Novel spatial diversity techniques for mobile communications in correlated fading environments

In this thesis we analyze the performance of antenna arrays in cellular communication systems. Since an antenna array exploits the spatial dimension, it has the advantage to improve the performance of a communication system when the signals are distributed in space. Most researchers until now has concentrated on the case where the antenna elements receive independently faded signals, which typically results from signals that are 360 degrees distributed in space. We consider here the more realistic case where the signals are only partially distributed and the antenna elements therefore receive correlated faded signals. Using the knowledge of the faded environment, we will try to build better transceiver structures and analyze the performance of both the uplink and the downlink of such systems.; For the uplink an estimator which makes use of the knowledge of the spatial distribution of the signal is proposed, and compared with other estimates where either this knowledge is not available, or only an estimate of it is available. As the signal gets spread more in space, the value of this information is reduced, until for the case of isotropic scattering the estimate which uses the spatial distribution is equivalent to the estimate which does not.

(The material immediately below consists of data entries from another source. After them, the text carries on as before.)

Relaxed structures: Ba2SrAu6

One point defect at a time was put into Ba2SrAu6: Ba vacancy; Sr-on-Ba antisite; O interstitial. The perfect cell has 27 atoms. Its lattice was held, and the atoms relaxed.

Ba2SrAu6 (P-31m), relaxed in r2SCAN:
{"group": "P-31m", "cell": {"a": 8.326, "c": 4.119}, "sites": [["Au", "6k", 0, 0.3312, 0.4993], ["Ba", "2c", "1/3", "2/3", 0], ["Sr", "1a", 0, 0, 0]]}

Ba2SrAu6 (P-31m), relaxed in PBEsol:
{"group": "P-31m", "cell": {"a": 8.227, "c": 4.055}, "sites": [["Au", "6k", 0, 0.3317, 0.4993], ["Ba", "2c", "1/3", "2/3", 0], ["Sr", "1a", 0, 0, 0]]}

Ba2SrAu6 (P-31m), relaxed in r2SCAN+D4:
{"group": "P-31m", "cell": {"a": 8.313, "c": 4.068}, "sites": [["Au", "6k", 0, 0.3312, 0.5008], ["Ba", "2c", "1/3", "2/3", 0], ["Sr", "1a", 0, 0, 0]]}

A neutral Ba vacancy in Ba2SrAu6 (P-31m), 27-atom cell, relaxed in r2SCAN:
{"group": "R32", "cell": {"a": 14.42, "c": 12.358}, "sites": [["Au", "18f", 0.1098, 0.8875, 0.8317], ["Au", "18f", 0.1102, 0.8877, 0.5004], ["Au", "18f", 0.1105, 0.5561, 0.8337], ["Ba", "6c", 0, 0, 0.3268], ["Ba", "9d", 0, 0.3314, 0], ["Sr", "9d", 0, 0.6672, 0]]}

A neutral Ba vacancy in Ba2SrAu6 (P-31m), 27-atom cell, relaxed in PBEsol:
{"group": "R32", "cell": {"a": 14.25, "c": 12.164}, "sites": [["Au", "18f", 0.1101, 0.8878, 0.8329], ["Au", "18f", 0.1105, 0.8879, 0.5007], ["Au", "18f", 0.1105, 0.8884, 0.1657], ["Ba", "6c", 0, 0, 0.327], ["Ba", "9d", 0, 0.3324, 0], ["Sr", "9d", 0, 0.6667, 0]]}

A neutral Ba vacancy in Ba2SrAu6 (P-31m), 27-atom cell, relaxed in r2SCAN+D4:
{"group": "R32", "cell": {"a": 14.398, "c": 12.204}, "sites": [["Au", "18f", 0.11, 0.8878, 0.335], ["Au", "18f", 0.1101, 0.8878, 0.0012], ["Au", "18f", 0.1102, 0.8878, 0.6628], ["Ba", "6c", 0, 0, 0.1752], ["Ba", "9e", 0, 0.3338, 0.5], ["Sr", "9e", 0, 0.6657, 0.5]]}

A neutral Sr-on-Ba antisite in Ba2SrAu6 (P-31m), 27-atom cell, relaxed in r2SCAN:
{"group": "R32", "cell": {"a": 14.42, "c": 12.358}, "sites": [["Au", "18f", 0.1097, 0.8882, 0.1591], ["Au", "18f", 0.1101, 0.5562, 0.1677], ["Au", "18f", 0.1105, 0.8878, 0.8396], ["Ba", "6c", 0, 0, 0.3303], ["Ba", "9d", 0, 0.3359, 0], ["Sr", "3a", 0, 0, 0], ["Sr", "9d", 0, 0.6651, 0]]}

A neutral Sr-on-Ba antisite in Ba2SrAu6 (P-31m), 27-atom cell, relaxed in PBEsol:
{"group": "R32", "cell": {"a": 14.25, "c": 12.164}, "sites": [["Au", "18f", 0.11, 0.8882, 0.1577], ["Au", "18f", 0.1104, 0.5561, 0.1681], ["Au", "18f", 0.1106, 0.556, 0.507], ["Ba", "6c", 0, 0, 0.3298], ["Ba", "9d", 0, 0.3367, 0], ["Sr", "3a", 0, 0, 0], ["Sr", "9d", 0, 0.6643, 0]]}

A neutral Sr-on-Ba antisite in Ba2SrAu6 (P-31m), 27-atom cell, relaxed in r2SCAN+D4:
{"group": "R32", "cell": {"a": 14.398, "c": 12.204}, "sites": [["Au", "18f", 0.1097, 0.8882, 0.6585], ["Au", "18f", 0.1101, 0.5562, 0.6679], ["Au", "18f", 0.1105, 0.8878, 0.34], ["Ba", "6c", 0, 0, 0.1699], ["Ba", "9e", 0, 0.3363, 0.5], ["Sr", "3b", 0, 0, 0.5], ["Sr", "9e", 0, 0.6647, 0.5]]}

A neutral O interstitial in Ba2SrAu6 (P-31m), 27-atom cell, relaxed in r2SCAN:
28
Lattice="-4.1628 7.2102 4.1193 -4.1628 -7.2102 4.1193 8.3256 0 4.1193" pbc="T T T"
Au 2.775 0.052 1.442
Au -1.382 -2.316 2.064
Au -1.382 2.421 2.064
O 2.681 0.052 4.026
Ba 0.098 -4.593 4.117
Ba 3.977 -2.049 4.129
Sr 0.36 0.052 4.132
Sr 8.202 0.052 4.108
Ba 3.977 2.154 4.129
Ba 0.098 4.698 4.117
Ba -4.153 -2.306 4.227
Ba -4.153 2.41 4.227
Au -2.778 -4.766 5.982
Au -2.778 4.871 5.982
Au 2.794 -4.757 6.243
Au -1.345 -2.33 6.224
Au -1.345 2.435 6.224
Au 2.794 4.862 6.243
Au -2.736 0.052 6.326
Au 1.381 -2.377 6.447
Au 5.59 0.052 6.366
Au 1.382 2.481 6.447
Au -5.572 0.052 6.572
Au 2.738 0.052 6.568
Sr 0.073 0.052 8.358
Au -2.72 0.052 10.098
Au 1.388 -2.36 10.358
Au 1.388 2.465 10.358

A neutral O interstitial in Ba2SrAu6 (P-31m), 27-atom cell, relaxed in PBEsol:
28
Lattice="-4.1137 7.1251 4.0548 -4.1137 -7.1251 4.0548 8.2273 0 4.0548" pbc="T T T"
Au 2.74 0.052 1.427
Au -1.37 -2.293 2.029
Au -1.37 2.396 2.029
O 2.652 0.052 3.855
Sr 8.063 0.052 4.046
Ba 0.112 -4.501 4.059
Ba 3.942 -2.046 4.051
Sr 0.334 0.052 4.054
Ba 3.942 2.149 4.051
Ba 0.112 4.605 4.059
Ba -4.11 -2.254 4.174
Ba -4.11 2.357 4.174
Au -2.746 -4.693 5.844
Au -2.746 4.796 5.844
Au 2.761 -4.697 6.15
Au -1.328 -2.297 6.134
Au -1.328 2.4 6.134
Au 2.761 4.8 6.15
Au -2.721 0.052 6.284
Au 5.514 0.052 6.26
Au 1.373 -2.342 6.353
Au 2.717 0.052 6.412
Au 1.373 2.445 6.353
Au -5.509 0.052 6.613
Sr 0.091 0.052 8.236
Au -2.687 0.052 9.885
Au 1.378 -2.327 10.223
Au 1.378 2.43 10.223

A neutral O interstitial in Ba2SrAu6 (P-31m), 27-atom cell, relaxed in r2SCAN+D4:
28
Lattice="-4.1564 7.1992 4.0681 -4.1564 -7.1992 4.0681 8.3129 0 4.0681" pbc="T T T"
Au 2.771 0.052 1.415
Au -1.381 -2.312 2.034
Au -1.381 2.417 2.034
O 2.674 0.052 3.942
Ba 0.103 -4.574 4.067
Ba 3.971 -2.049 4.077
Sr 0.352 0.052 4.082
Sr 8.176 0.052 4.057
Ba 3.971 2.154 4.077
Ba 0.103 4.679 4.067
Ba -4.141 -2.302 4.177
Ba -4.141 2.406 4.177
Au -2.773 -4.758 5.899
Au -2.773 4.862 5.899
Au -1.34 -2.324 6.149
Au -1.34 2.429 6.149
Au 2.79 -4.748 6.169
Au 2.79 4.853 6.169
Au -2.734 0.052 6.252
Au 5.583 0.052 6.292
Au 1.381 -2.372 6.379
Au 1.381 2.476 6.379
Au -5.566 0.052 6.522
Au 2.736 0.052 6.491
Sr 0.069 0.052 8.256
Au -2.715 0.052 9.963
Au 1.387 -2.355 10.221
Au 1.387 2.46 10.221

We derive the approximate theoretic performance of the array as a function of both angular spread and input SNR. Performance results are presented that compare the performance of the different estimators, as well as the proposed theoretic performance, as a function of input SNR.; For the downlink we derive the structure of a transmit diversity system which can be optimized for a Rayleigh fading environment in which the fading may be correlated. The system tries to maximize the array gain to diversity gain ratio, by implementing the smallest possible number of beamformers which would cover the signal space. We use space-time codes as inputs to these beamformers. We derive the transmitter and receiver structure and present a detailed performance analysis, validated by simulation results. A closed form expression for the Probability of Error for this system is presented.